Legislators over the weekend introduced new legislation requiring satellite radio receivers to pick up digital signals, even though federal regulators are still seeking public comment on the issue.
House Representative Ed Markey, D-Mass., on Saturday introduced the Radio All Digital Channel Receiver Act, which requires equipment designed to receive both satellite digital audio radio and terrestrial AM/FM radio to be equipped to receive digital radio signals transmitted by terrestrial AM/FM stations.
"Millions of Americans today rely on local broadcast radio for news, public safety bulletins, sports, weather, traffic, and other information," Markey said in a press release. "As the broadcast radio industry migrates to digital broadcasting technology, this legislation will ensure that consumers are able to readily receive free service through consumer electronics systems that are otherwise receiving satellite digital audio radio and traditional AM or FM stations."
The responsibility for overseeing this new regulation would fall to the Federal Communications Commission, which would be required to act on the legislation within 180 days of its passage.
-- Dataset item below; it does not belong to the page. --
HSE06's conduction-band bottom.", "At a charge of +3, with four unpaired electrons and 92% of the atoms' spin on one Mn, it has 4 O at 1.84 to 2.01 Å, and one Mg atom has moved 1.9 Å away from it. At a charge of +4, with three unpaired electrons and 95% of the atoms' spin on one Mn, it has 6 O at 1.81 to 2.07 Å, and one Mg atom has moved 2.0 Å away from it. At a charge of +2, with five unpaired electrons and 88% of the atoms' spin on one Mn, it has 2 O at 1.84 Å and 2 Mg at 2.22 Å, and 2 Mg atoms have moved 0.7 Å away from it. At a charge of +1, with four unpaired electrons and 89% of the atoms' spin on one Mn, it has 2 O at 1.84 Å and 2 Mg at 2.17 Å. At a charge of 0, with three unpaired electrons and 88% of the atoms' spin on one Mn, it has 2 O at 1.84 Å and 2 Mg at 2.17 Å, and 2 Mg atoms have moved 0.6 to 0.8 Å away from it.", "The defect's own relaxation in DD-RSH-CAM gained 0.94 eV at +5, 0.08 eV at +4, 0.18 eV at +3, 1.04 eV at +2, 0.03 eV at +1, 0.06 eV at 0 and 0.63 eV at −1.", "At a charge of +1 the defect can capture a hole from the valence-band top, which frees 5.57 eV. The atoms then move, by 2.9 amu^½ Å in mass-weighted distance, and give 1.28 eV to phonons, so the emission peaks at 4.29 eV. Of that relaxation, 0.53 eV is the correction for the cell's size, mostly for the ions' polarisation beyond it. The motion and its forces are only those within the cell. By the forces that set off that motion, the phonons' mean energy is 71 meV, and so the Huang–Rhys factor is 18. That makes the band 0.71 eV wide at half its height in the cold, and 0.76 eV at 300 K. The two states' parabolas cross 3.6 eV up, which is the classical barrier to capture without light. Any error in DD-RSH-CAM's gap passes into these energies. Stiff modes rule the phonons' mean energy, so the Huang–Rhys factor is a lower bound. This isn't the light of a transition within Mn's own d or f shells, which wasn't calculated. This hybrid's light, as it's calculated here, wasn't checked against measurement.", "Where Mn has a partly filled d or f shell, its levels are less sure, since its starting structures and spins come from semilocal functionals, and a hybrid too can misplace such a shell.", "In our tests on nine oxides of Zn, Cd or main-group metals, DD-RSH-CAM's gap was always wider than the measured one, by 0.7 eV on average. So this gap may be too wide, and levels may lie nearer one edge or both than is given."]}, "run_times": ["HSE06 single point, with a search for lower states, in our DFT code, 2 runs (78 to 79 atoms): 170 to 466 s each on 8 vCPUs (AMD EPYC, Intel Xeon).", "HSE06 relaxation, with a search for lower states, in our DFT code, 12 runs (78 to 79 atoms): 87 to 1,966 s each on 8 vCPUs (AMD EPYC, Intel Xeon).", "HSE06 band edges of the host in our DFT code (2 atoms): 5 s on 16 vCPUs (AMD EPYC).", "DD-RSH-CAM single point, with a search for lower states, in our DFT code, 2 runs (78 to 79 atoms): 275 to 627 s each on 8 vCPUs (AMD EPYC, Intel Xeon).", "DD-RSH-CAM relaxation, with a search for lower states, in our DFT code, 11 runs (78 to 79 atoms): 150 to 5,883 s each on 8 vCPUs (AMD EPYC, Intel Xeon).", "DD-RSH-CAM band edges of the host in our DFT code (2 atoms): 6 s on 16 vCPUs (AMD EPYC).", "HSE06 single point of a reference in our DFT code (29 atoms): 1,838 s on 8 vCPUs (AMD EPYC).", "r²SCAN single point, with a search for lower states, in our DFT code, 6 runs (78 to 79 atoms): 38 to 169 s each on 8 vCPUs (AMD EPYC, Intel Xeon).", "r²SCAN single point of a reference in our DFT code (29 atoms): 104 s on 8 vCPUs (AMD EPYC)."]}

The FCC, however, is still receiving public comments on the merits of this issue.
The FCC committed itself to exploring the possibility of requiring satellite radio to include digital audio broadcast when it approved the merger of Sirius Satellite Radio and XM Satellite Radio in July. It released a Notice of Inquiry (PDF) on the subject in late August, for which the comment deadline is November 10. The inquiry seeks answers to questions such as how many multifunctional radio receivers may be available in the near future without it being mandatory.
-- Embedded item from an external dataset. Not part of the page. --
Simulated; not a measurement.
{"formula": "KAlSiS4", "space_group": "I-4", "property": "band gap", "method": {"name": "HSE06, without phonons or spin–orbit coupling, but for the values that name the coupling", "program": "dft", "known_error": "In our tests on crystals other than halides to which it gave 4 to 6 eV, HSE06 missed 14 measured band gaps by 0.4 eV on average, nearly always too narrow, and 28 edges of absorption by as much, either way."}, "notes": ["HSE06's band edges were sought on its k-mesh, at points where the ground state's bands lie at or near their edges, and where its own levels pointed to a narrower gap. So a place that symmetry doesn't fix is usually taken from those bands, and is only rough.", "Coordinates of k are in the reciprocal axes of the conventional cell."], "caution": "The crystal's structure or ground state is in some doubt; see the notes after the results.", "values": {"band_gap_eV": 5.0, "gap_type": "indirect", "valence_top_at": "zone-boundary point k = (0.5, 0, 0.5)", "conduction_bottom_at": "near k = (0.72, 0.23, 0.07)", "least_direct_gap_eV": 5.1, "least_direct_gap_at": "near k = (0.75, 0, 0)", "band_gap_with_spin_orbit_eV": 4.99}, "structure": {"cell": {"a": 6.522, "c": 8.387}, "sites": [["K", "2a", 0, 0, 0], ["Al", "2b", 0, 0, 0.5], ["Si", "2c", 0, 0.5, 0.25], ["S", "8g", 0.1585, 0.2491, 0.3595]], "relaxed_in": "r²SCAN+rVV10", "starting_structure": "a calculated one from the Alexandria database"}, "ground_state": {"method": "r²SCAN+rVV10", "program": "dft", "energy_above_hull_meV_per_atom": 108, "band_gap_eV": 4.3, "magnetic_order": "none"}, "notes_on_the_results": {"notes": ["The gap with spin–orbit coupling is HSE06's, less the 0.01 eV that the coupling takes from the gap in r²SCAN on this structure.", "The remaining notes are on the crystal's structure and ground state.", "The crystal lies 108 meV per atom above another structure of this formula, one from our own calculations in space group P4/nbm."]}, "run_times": {"this_property": ["HSE06 single point with band energies (7 atoms, 3×3×3 k-mesh, bands at 7 k-points): 7 s on 16 vCPUs (AMD EPYC).", "r²SCAN single point, 2 runs (7 atoms): 3 s (4×4×4 k-mesh) and 5 s (192 k-points) on 4 vCPUs (AMD EPYC).", "r²SCAN single point with band energies, 3 runs (7 atoms, 4×4×4 k-mesh): from 5 s (bands at 75 k-points) to 7 s (bands at 76 k-points) on 4 vCPUs (AMD EPYC), summing to 18 s.", "r²SCAN+SOC single point with band energies (7 atoms, 4×4×4 k-mesh, with a search for the band edges over many further k-points): 13 s on 16 vCPUs (AMD EPYC).", "Together these used 7.1 vCPU-minutes.", "Of these, the runs added for a study of the band edges with spin–orbit coupling (methods run: r²SCAN, r²SCAN+SOC) used 5.2 vCPU-minutes.", "A calculation may also rest on runs that weren't added for it."]}}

Markey's legislation so far appears to be garnering bipartisan support, with co-sponsors like Lee Terry, R-Neb., Charlie Gonzalez, D-Texas, and Joe Wilson, R-S.C.
Markey said his bill would help ensure the long-term competitive health of local radio, since the XM-Sirius merger "underscored the importance of ensuring consumer access to a diversity of sources for digital radio content, in particular content originating in their local communities."